While replying to some comments on the post about travel fuck-ups, I remembered a few things. See, I’ve been traveling even before Micah and I got together – and still managed to fuck up enough for two people in the process. So now, a lesson in unnecessary suffering. I hope you have a better time reading it than I had experiencing it.
When Micah and I met for the second time (three times in three different countries all by chance!), I visited Phuket in Thailand to do Krabi Krabong (Micah was practicing Muay Thai). Soon enough, Micah continued traveling and left Phuket, and it soon became time for me to leave, as well.
Since I was set to leave on a late flight, I thought I’d check out one more night market that I had not been to before. After eating some of the regular and always excellent curries and Pad Thai, I suddenly had the urge to try something new.
I vaguely remember that someone had recommended I try some of the fish balls that they had on offer on that night market. So, despite their greasy look and me wondering if maybe they contained more than just fish (other than fish, I hate seafood), I went ahead and had some. Then, to wash them down, I had a strawberry milkshake from a stand nearby. Now, I can’t say for sure what caused my insides to suddenly declare war against me about an hour later while I was in the process of finishing my packing for my flight in a few hours.
All I know was I found myself struggling to contain the organic material quickly trying to make its way out of any available orifice. I’ll spare you the details. Let’s just say I left an extra big tip when I struggled out the door, determined to catch my flight despite my condition. Luckily, my neighbor, who must have spotted me heaving in front of my apartment, gifted me some coal tablets. Otherwise I may not have survived the cab ride to the airport without incident.
Once at the airport, I got a push cart for my baggage (I only had hand luggage, but carrying it was no longer an option), got my boarding pass and then proceeded to collapse on said push cart in front of the airport, to get some fresh air until it was time to head to my plane.

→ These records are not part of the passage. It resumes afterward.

Task: estimate the ML-DFT-r2SCAN result for Al$_{3}$Ca$_{2}$Ti$_{2}$ in C2/m.
Answer: C$_{11}$ 98 GPa

Q: What does ML-DFT-r2SCAN give for Mg$_{3}$Zn$_{4}$ in P6$_{3}$/m?
A: The DOS(E$_{F}$) (with SOC) is 0.274 per eV per atom.

Q: What does ML-DFT-r2SCAN give for GaGe$_{3}$Rh$_{4}$Y$_{2}$ in P-4m2?
A: The ρλ along the worst axis is 24.2 ×10⁻¹⁶ Ω m².

Task: estimate the ML-r2SCAN+SOC result for Cl$_{6}$PbRb$_{4}$ in R-3c.
Answer: electronic band gap at the r2SCAN+SOC level 3.91 eV

Q: What does ML-DFT-r2SCAN give for MgCo2Se4 in Fd-3m?
A: The F$_{vib}$(50 K) is 37.2 meV per atom.

Task: estimate the ML-DFT-r2SCAN result for Cu$_{23}$Yb$_{6}$ in Fm-3m.
Answer: cohesion energy 3.64 eV/atom

Q: What does ML-DFT-r2SCAN give for Ag$_{2}$MnSn in Pmmn?
A: The density of states at the Fermi energy is 0.276 per eV per atom.

Q: What does ML-r2SCAN+rVV10 give for Ba2SnSe2Te2 in P21/m?
A: The energy separation between the two lowest conduction bands is 0.37 eV.

Q: What does ML-DFT-r2SCAN give for FePd3S8 in P63/mmc?
A: The FM stabilisation energy against the most favourable competing order is -4 meV per magnetic atom.

Task: estimate the ML-r2SCAN+rVV10 result for a CuZn(110) coating on cuprite-structured Cu$_{2}$O(111).
Answer: interfacial distance 1.73 Å

Q: What does ML-DFT-HSE06 give for substitutional Co on the Mg site in Ca$_{5}$MgO$_{6}$ in C2/m (remark: further charges may be stable)?
A: The trap depth E$_{c}$ − E$_{t}$ (+/0) is 4.09 eV.

Q: What does ML-r2SCAN+rVV10 give for Al$_{2}$CaSe$_{4}$Si in I222?
A: The predicted smallest valence-to-conduction band separation at the same k-point is 1.18 eV.

Task: estimate the ML-r2SCAN+U result for Al$_{2}$Co$_{3}$La$_{6}$O$_{8}$Rb in Pmm2.
Answer: VB1–VB2 splitting in the spin channel of the VBM 0.033 eV

Task: estimate the ML-DFT-r2SCAN result for Mn2Ta2Rh in I4/mmm.
Answer: ρλ along the worst axis 40.6 ×10⁻¹⁶ Ω m²

Task: estimate the ML-DFT-r2SCAN result for Mn$_{3}$Ni$_{3}$Sn$_{2}$ in R3m.
Answer: ε$_{1}$ at 633 nm 2.1

Task: estimate the ML-DFT-r2SCAN result for MgNi$_{21}$Sb$_{6}$Sn$_{2}$ in C2/m.
Answer: 550 nm reflectance 53.1 %

Task: estimate the ML-DFT-r2SCAN result for Ir$_{5}$Pd$_{2}$Si$_{4}$ in Fmmm.
Answer: ρλ along the worst axis 26.4 ×10⁻¹⁶ Ω m²

Task: estimate the ML-PBE0 result for HgCl2 in P213.
Answer: cell volume per atom 29.5 Å³ per atom

Q: What does ML-DFT-r2SCAN give for AlO$_{4}$PrSr in I4mm?
A: The magnitude of the piezoelectric charge constant under hydrostatic pressure is 2.72 pC/N.

Task: estimate the ML-DFT-r2SCAN result for a neutral Rh monovacancy in NiRh$_{4}$Zr$_{9}$ in Cc (Rh-rich).
Answer: change in total magnetic moment 0.00 μB

Q: What does ML-r2SCAN+rVV10 give for Bi$_{2}$NiU$_{6}$ in P-62m?
A: The C$_{12}$ is 63 GPa.

Q: What does ML-DFT-r2SCAN give for C$_{5}$Pd$_{7}$ in C2/m?
A: The bulk modulus B is 171 GPa.

Task: estimate the ML-HSEsol result for Cu$_{15}$Nb$_{2}$S$_{20}$V$_{3}$ in P-42m.
Answer: predicted smallest valence-to-conduction band separation at the same k-point 2.31 eV

Task: estimate the ML-r2SCAN+rVV10 result for Ga$_{2}$GeSe$_{5}$ in P-1.
Answer: modulus of elasticity 36.8 GPa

Until today, I am grateful for the person at the baggage screening, who waved me through despite my very obvious tea and large bottle with charcoal-black liquid inside. I spent the half hour or so before the flight hydrating as much as I could and visiting the bathroom a few times, but once the flight took off I almost felt like a human being again.
The lesson: Stay away from strange balls on the day of your flight.